With drummer Sam Fogarino having already teamed up with Swervedriver’s Adam Franklin for Magnetic Morning, there is now another Interpol band member experimenting with a different kind of music. The man is Paul Banks, the frontman and owner of that very distinctive “sad robot” voice. He doesn’t fare too badly either.
Unsurprisingly, Banks solo doesn’t sound that far removed from his erstwhile employers. Where the main difference lies is in song structure. Initially the likes of ‘Fun That We Have’ and ‘Fly As You Might’ don’t appear to deviate too much from the miserablism/euphoria of Banks’ usual band but the verse chorus traditions are toyed with. Fogarino lends his percussion prowess to the agitated ‘Games For Days’; definitely the most Interpol-like offering on the album.
Strangely, it takes a near instrumental for Banks to make his most original impression as the soundtrack-worthy ‘Skyscraper’ winds down a morose route laden with strings, acoustic guitar and Wild West ambience. The piano-led ‘Madrid Song’ is similarly filmic but less epic. Thanks to its blasts of trumpet, ‘Unwind’ sounds celebratory and triumphant whilst ‘Girl On The Sporting News’ shivers with mystery and even a little sensuality.

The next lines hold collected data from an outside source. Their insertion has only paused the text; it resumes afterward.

At the ML-r2SCAN shifted to the HSE06 gap + SOC level, CdAs3Pb2O6F3 (P42/nnm) shows a birefringence Δn at 589 nm of 0.031.

At the ML-r2SCAN+U shifted to the HSE06 gap level, Ag5TaO5 (silver tantalum oxide) (No. 12) shows a birefringence Δn at 589 nm of 0.30.

According to ML-r2SCAN+rVV10 shifted to the HSE06 gap, BaPbSiS4 (No. 35) has a birefringence Δn at 589 nm of 0.091.

At the ML-r2SCAN+rVV10 shifted to the HSE06 gap level, YInSe3 (yttrium indium selenide) (No. 40) shows a birefringence Δn at 589 nm of 0.236.

According to ML-r2SCAN+U+rVV10 shifted to the HSE06 gap, GaFe3AsI4O4 (No. 115) has a birefringence Δn at 589 nm of 0.25.

At the ML-r2SCAN+U shifted to the HSE06 gap level, lanthanum nickel manganite (La2NiMnO6) (No. 148) shows a birefringence Δn at 589 nm of 0.049.

According to ML-r2SCAN+rVV10 shifted to the HSE06 gap, C36H20N10O10Zr2 (No. 2) has a birefringence Δn at 589 nm of 0.53.

According to ML-r2SCAN shifted to the HSE06 gap, KNaIn2O4 (potassium sodium indium oxide) (No. 166) has a birefringence Δn at 589 nm of 0.077.

At the ML-r2SCAN shifted to the HSE06 gap level, K4Ce2GeH4O10 (C2/m) shows a birefringence Δn at 589 nm of 0.072.

At the ML-r2SCAN+rVV10 shifted to the HSE06 gap level, C9H13Cl2N3As (No. 2) shows a birefringence Δn at 589 nm of 0.29.

According to ML-r2SCAN+U shifted to the HSE06 gap, Zn2O3F (No. 63) has a birefringence Δn at 589 nm of 0.29.

According to ML-r2SCAN+U shifted to the HSE06 gap, Cr3O5 (P2/c) has a birefringence Δn at 589 nm of 0.73.

At the ML-r2SCAN+rVV10 shifted to the HSE06 gap level, Si14H28N2O4 (No. 4) shows a birefringence Δn at 589 nm of 0.043.

According to ML-r2SCAN+U shifted to the HSE06 gap, PbSnF6 (lead tin fluoride) (No. 148) has a birefringence Δn at 589 nm of 0.0099.

According to ML-r2SCAN+U+rVV10 shifted to the HSE06 gap, RaSr3CdGe3I16 (No. 2) has a birefringence Δn at 589 nm of 0.079.

According to ML-r2SCAN shifted to the HSE06 gap, Cs2Eu(SeO3)2 (No. 42) has a birefringence Δn at 589 nm of 0.104.

At the ML-r2SCAN+rVV10 shifted to the HSE06 gap level, (Sr2H6)(HPO3F)2 (C2/c) shows a birefringence Δn at 589 nm of 0.031.

At the ML-r2SCAN+rVV10 shifted to the HSE06 gap level, YPTeS3 (No. 2) shows a birefringence Δn at 589 nm of 0.42.

At the ML-r2SCAN shifted to the HSE06 gap level, CsGdMo2O8 (cesium gadolinium molybdenum oxide) (No. 13) shows a birefringence Δn at 589 nm of 0.041.

According to ML-r2SCAN shifted to the HSE06 gap, K2BaSrTa2O8 (No. 107) has a birefringence Δn at 589 nm of 0.064.

At the ML-r2SCAN shifted to the HSE06 gap level, Ag3SbS3 (Cmc21) shows a birefringence Δn at 589 nm of 0.237.

According to ML-r2SCAN+rVV10 shifted to the HSE06 gap, ErBrF8 (No. 2) has a birefringence Δn at 589 nm of 0.133.

According to ML-r2SCAN+rVV10 shifted to the HSE06 gap, C32H30Rh2N2O10 (No. 2) has a birefringence Δn at 589 nm of 0.63.

At the ML-r2SCAN shifted to the HSE06 gap level, AgY3O4 (silver yttrium oxide) (No. 61) shows a birefringence Δn at 589 nm of 0.98.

‘…Skyscraper’ is a very worthwhile solo album which proves that Banks has more than one string to his bow and is not just the mouthpiece for one of New York’s most admired bands. He is, after all, a guitarist in the band too lest we forget. Yet however admirable this record may be, it does lack the cohesion and addictive qualities of the first three Interpol albums.